I am blessed with a hip and talented family. In addition to my UFO-hunter father written about below, I will now brag about the following other men in my family*:

  • My father-in-law. ‘Nough said.
  • My brother-in-law Matt can make a flawless Billy Idol sneer (additional points for difficulty when doing so while wearing a sombrero.) He’s also bringing punk to mod, at long last.
  • My step-brother Sam owns three Unimogs, and can select which of several different welding rigs from his arsenal to use for any particular job. When I first met him (we were both teenagers), he did this thing where he put the family cat on his head like a Napoleon hat and strutted around muttering about Jena and Waterloo.
  • My step-brother Oliver is an artist who moved out of Hollywood when his growing reputation and the whirlwhind of parties and starlets, interfered with his art. Now he lives in Milwaukee on the floor of his studio and paints legit. He also doesn’t have a driver’s license.

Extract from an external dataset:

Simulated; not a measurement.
{"formula": "TiF3", "space_group": "R-3c", "property": "relaxed structure and ground state", "method": {"name": "OFR2", "program": "VASP 6.6.1", "in_general": "The crystal is relaxed with density functional theory in VASP, a plane-wave PAW code, using OFR2, a meta-GGA functional that takes the density's Laplacian in place of the orbitals' kinetic energy, with spin. DFT starts from a learned potential's guess (PET-MAD or PET-OMat) where that lies near the starting structure, and from the starting structure too where the guess goes far. A few collinear magnetic orders are tried wherever a moment survives, and the relaxation keeps the starting symmetry unless such an order lowers it. All this is at 0 K, for perfectly ordered crystals, without zero-point energy, spin–orbit coupling, a Hubbard U or long-range dispersion forces. VASP gives the energies, forces and stresses, and our own optimiser moves the atoms and the cell, with the stress corrected for the finite cutoff. In our tests 14 of 17 magnets with up to four atoms gave a result, for 4 to 38 core-hours each, and most larger ones hadn't after three hours on 16 CPUs. Its stress missed its energy's slope by enough to move the volumes of elemental H, Mn and Fe by 4 to 5%, and its forces on Zr were noisy by up to 0.08 eV/Å. Two elements that it doesn't take here converged in it to energies that seem too low by over 0.1 eV per atom, and a compound could do the same.", "caveats": ["In our tests this functional took one or more elements, which it isn't run on, to energies that seem too low by over 0.1 eV per atom. A compound could do the same."]}, "caution": "Some of these results are doubtful; see the notes after them.", "structure": {"cell": {"a": 5.186, "c": 13.824}, "sites": [["Ti", "6b", 0, 0, 0], ["F", "18e", 0.3997, 0, 0.25]], "relaxed_in": "OFR2", "starting_structure": "a measured one from the Crystallography Open Database", "before_relaxation": {"space_group": "R-3c", "cell": {"a": 5.434, "c": 13.642}, "sites": [["Ti", "6b", 0, 0, 0], ["F", "18e", 0.4397, 0, 0.25]]}}, "values": {"volume_Å3_per_atom": 13.42, "density_g_per_cm3": 3.24, "formation_energy_eV_per_atom": -3.354, "band_gap_eV": 0.15, "least_direct_gap_eV": 0.29, "magnetic_order": "antiferromagnetic", "net_spin_moment_μB_per_formula_unit": 0.0, "largest_atomic_spin_moment_μB": 0.7}, "measured": ["Measured at an unlisted temperature: a = 5.434 Å and c = 13.642 Å (Hoppe and Becker, Zeitschrift für anorganische und allgemeine Chemie 568, 126, 1989; COD 1540115). The relaxed volume is 7.7% smaller. In the measured cell, the relaxed fractional coordinates put every atom within 0.22 Å of its measured place."], "notes_on_the_results": {"notes": ["Relaxed TiF₃: space group R-3c, 8 atoms in the primitive cell, 13.42 Å³ per atom, 3.24 g/cm³", "Neighbours: Ti has 6 F at 1.96 Å [TiF₆ octahedron]. F has 2 Ti at 1.96 Å (149° apart). The shortest Ti–Ti distance is 3.78 Å.", "DFT ends in this structure both from the starting structure and from a learned potential's guess.", "Formation energy: −3.354 eV per atom, from hcp Ti (space group P6_3/mmc) and F₂ molecules.", "Magnetism: antiferromagnetic, with no net moment. Spins are opposed in 1/6 of the Ti–Ti pairs at 3.78 Å and in 1/3 at 5.19 Å. The spins form (012) layers 3.8 Å apart, two up and two down. The pairs that F bridges at over 140° are Ti–F–Ti at 3.78 Å (149°), 1/6 opposed. The moments within atomic spheres, whose radii are about 0.4 of each atom's shortest bond and so grow with it, are Ti ±0.70 μB.", "This is the lowest state found from 15 collinear starts. On one structure close to the final one, rougher runs with fewer k-points give the states these energies in meV per Ti, by the share of Ti–Ti pairs that are opposed: parallel, 0; this order (1/6 at 3.78 Å and 1/3 at 5.50 Å), +0.8; 1/3 at 3.78 Å and 2/3 at 5.50 Å, +2.5; 2/3 at 3.78 Å and 2/3 at 5.50 Å, +8.5; all at 3.78 Å and none at 5.50 Å, +143. With each relaxed and with the full k-points, this state lies 18.2 meV per Ti below parallel spins. The list leaves out further states, from +43 up.", "This order's structure is far from that of the state with which it's compared, and no relaxation from it ended with parallel spins, so their difference isn't counted as a coupling.", "This order strains the crystal by up to 1.2% and shifts atoms by up to 0.06 Å, which is averaged out in the structure above. Before that averaging, Ti has 6 F (2 at 1.93, 2 at 1.97 and 2 at 1.98 Å).", "Band gap (OFR2): 0.15 eV, indirect. The least direct gap is 0.29 eV. That is in the zone of the magnetic cell, which is 4 times as large as the crystal's primitive cell and folds its bands."]}, "run_times": {"this_calculation": ["VASP, OFR2 single point, 11 runs (light settings): from 82 s (8 atoms, 5×5×5 k-mesh) to 6.0 min (16 atoms, 64 k-points, spin-polarised) on 4 vCPUs, summing to 30 min.", "VASP, OFR2 single point, 13 runs (spin-polarised): from 3.6 min (16 atoms, 64 k-points, light settings) to 2.2 h (32 atoms, 50 k-points) on 16 vCPUs, summing to 8.3 h.", "The learned potential PET-OMat, finite-difference Hessian to precondition DFT's relaxation, 13 runs: from 6 s to 15 s (both of those: 8 atoms) on 4 vCPUs, summing to 2.2 min.", "VASP, OFR2 relaxation, 7 runs: from 5.2 min (8 atoms, 6×6×6 k-mesh, 5 steps) to 91 min (16 atoms, 48 k-points, spin-polarised, 23 steps) on 16 vCPUs, summing to 3.0 h.", "VASP, OFR2 relaxation, 5 runs (spin-polarised): from 36 min (16 atoms, 96 k-points, 5 steps) to 7.9 h (32 atoms, 50 k-points, 22 steps) on 32 vCPUs, summing to 20 h.", "VASP, OFR2 relaxation, unfinished (32 atoms, 50 k-points, spin-polarised): 10 h on 32 vCPUs (AMD EPYC).", "VASP, OFR2 single point with band energies (32 atoms, 50 k-points, bands at 125 k-points, spin-polarised): 3.0 h on 32 vCPUs (AMD EPYC).", "Together these used 1254 vCPU-hours."]}}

Today, however, the crowning male achievement in my family is my brother-in-law Tony’s Master’s thesis, “Abject Thriller”, a scholarly work examining the role of the abject in Michael Jackson’s famous werewolf video:

“Within the chorus of Michael Jackson’s “Thriller” a certain ambiguity quickly asserts itself. Who is fighting for their life inside a killer tonight? Who is the beast about to strike? It is precisely because of this ambiguity that it would be difficult to find a more apt subject than Michael Jackson’s video “Thriller”, in order to explore notions of abjection. Little did one realize in 1982, that Jackson’s own career and iconic status would acquire much of the dark transformational tone that his ground-breaking video established.”

Now, while offbeat theses written by your relatives is one of the things a blogger prays for, Tony’s thesis has way more than entertainment value. He makes the following excellent points:

  1. These days, parts of Thriller can be seen as a metaphor for Michael Jackson’s subsequent life and career. Certainly, the themes in the video seem to be the central themes in Jackson’s life.
  2. Abjection is a desparate, transformative state, breaking the bounds of culture, social norms, even mental organization. It’s like being…. a werewolf!
  3. There are zombies in the video, but where are the vampires? Nowhere, probably because vampires tend to be self-controlled. Zombies and werewolves have no control over themselves or their urges

Tony does a great job of examining the role of gore in the video (and in pop culture), even quoting Leviticus to examine the dichotomy between “clean” and “unclean” and how Jackson’s gross, nail-growing transformations represent a cathartic (and repeated) breach of this divide. And then Jackson looks over his shoulder at us, the viewer, with glowing zombie eyes, asking for our tacit — or active — participation.


* Limiting to the men will keep it shorter.